The Decay of Swappers
Let's say the whole truth right at the beginning: Mailswappers have always been the consumers of the scene. Unless they had a second skill, they did not contribute to the making of scenish productions. Usually their motive to start swapping was to obtain good scene stuff easily. At the same time, they, however, also spread stuff in the scene. That is why they served an important function in the past. For some demo sceners this is the only difference between a mailswapper and a lamer.
Nowadays we only have an active mailswapping culture in Poland, which by the way has also started to die. Everywhere else in the world, swapping is of no importance any more due to the Internet. We all know that. Hardly anyone except a few dudes whom progress has not reached yet still exchanges programs and long letters via snailmail. But what has happened to the old swap legends, those people who had a hundred contacts and always sent the freshest stuff?

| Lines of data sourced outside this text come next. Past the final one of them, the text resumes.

Simulation summary

| Formula | Method | Remark | Thermochemical threshold energy at 0 K [eV] |
|---|---|---|---|
| gas-phase EI fragmentation PHF$_2$ + e⁻ → [PHF]⁺ + F + 2e⁻ | CCSD(T)//ωB97X-D3(BJ) | not checked against measurements | 14.52 |
| the gas-phase ion-pair formation e⁻ + FeCpH(CO)2 → FeH(CO)2⁺ + Cp⁻ + e⁻ | PBE0-D3(BJ)//ωB97X-D3(BJ) | not checked against measurements; a ground state's spin is unsure; a structure keeps a stray imaginary mode | 9.64 |
| gas-phase ion-pair formation e⁻ + SbH2(SMe) → SbH(SMe)⁺ + H⁻ + e⁻ | PBE0-D3(BJ)//ωB97X-D3(BJ) | not checked against measurements | 9.41 |
| gas-phase dissociative ionization e⁻ + RhMeF2 → RhF2 + CH3⁺ + 2 e⁻ | r2SCAN-D4//ωB97X-D3(BJ) | not checked against measurements | 12.24 |
| gas-phase ion-pair formation e⁻ + ZrCpF → ZrCp⁺ + F⁻ + e⁻ | ωB97M-V//ωB97X-D3(BJ) | not checked against measurements | 8.94 |
| gas-phase dissociative electron attachment e⁻ + Ni(MeCp)(OH) → Ni(MeCp) + OH⁻ | PBE0-D3(BJ)//ωB97X-D3(BJ) | not checked against measurements | 2.52 |
| gas-phase dissociative ionization e⁻ + InF3(NHMe2) → InF3 + HNMe2⁺ + 2 e⁻ | PBE0-D3(BJ)//ωB97X-D3(BJ) | not checked against measurements | 9.67 |
| gas-phase dissociative ionization e⁻ + ZnH(iPr) → ZnH + iPr⁺ + 2 e⁻ | B2GP-PLYP-D3(BJ)//ωB97X-D3(BJ) | not checked against measurements | 9.96 |
| PF$_3$⁻ formation from gaseous Ru(PF$_3$)$_3$ by electron-induced ion-pair dissociation, leaving Ru(PF$_3$)$_2$⁺ | PBE0-D3(BJ)//ωB97X-D3(BJ) | not checked against measurements; a ground state's spin is unsure | 9.08 |
| reaction Co(CO)$_2$(NO)(N$_2$)(g) + e⁻ → Co(CO)$_2$(NO)⁺(g) + N$_2$(g) + 2e⁻ | PBE0-D3(BJ)//ωB97X-D3(BJ) | not checked against measurements | 8.14 |
| gas-phase ion-pair formation e⁻ + Mo(MeCp)(CO)2 → Mo(MeCp)(CO)⁻ + CO⁺ + e⁻ | r2SCAN-D4//ωB97X-D3(BJ) | not checked against measurements; a ground state's spin is unsure | 15.34 |
| gas-phase EI fragmentation AlH$_2$F + e⁻ → [AlH$_2$]⁺ + F + 2e⁻ | ωB97M-V//ωB97X-D3(BJ) | not checked against measurements | 13.79 |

These old swap legends are still alive. Partly they are also interested in the scene. But as a former Neutron member puts it, most of them are not doing more than "laming around". Lemming, member of Orange, Diskhawk, ex-member of N-Factor, and Akira, the ex-swapper of Pulse who led the mailswapper charts in Imphobia, are still around. Their activity, however, is limited to occasional IRC chats, downloading scene productions, showing up at parties, and expressing irrational complaints about the sorry state the scene is in nowadays.
Even worse: Some ex-swappers display really lame behaviour. For example, CoolPhonE of Defect and Tatanka, who flooded the adverts section in Hugi not very long ago, has recently taken over the #pixel channel on IRCNet and kicked out all people from IRC by using flood bots, until Assa of Acme managed to disconnect him and retake the channel. I could not understand his motives and still cannot understand them today. After all, a month before that he had been collecting support.sheets for Hugi diligently. Hopefully, this was just a temporary attack of childishness.
Instead of just wasting their time idling on IRC, why don't the swappers do something useful for the scene? Confronted with this question, most of them give a simple answer: they cannot contribute to making demos or intros because they have never learned to code, to paint or to compose. However, there are still many possibilities to take part in the scene in a positive sense.
For instance, they could become editors of scene mags. Why don't you old swappers who complain about the scene of today write articles about the days of the scene you liked, about your experiences, thoughts, and feelings? That would certainly be interesting to the people who have not been around so long, which is the majority of the scene.
If that's too much for you, why don't you just spread diskmag votesheets, upload productions to ftp servers or just do some betatesting for demogroups? Those are simple services everyone can do and for which you will be warmly thanked.
A positive example of a former swapper who still contributes to the scene today is DC-1. He maintains ftp://demo.cat.hu, one of the biggest scene archives available. Take him as a model.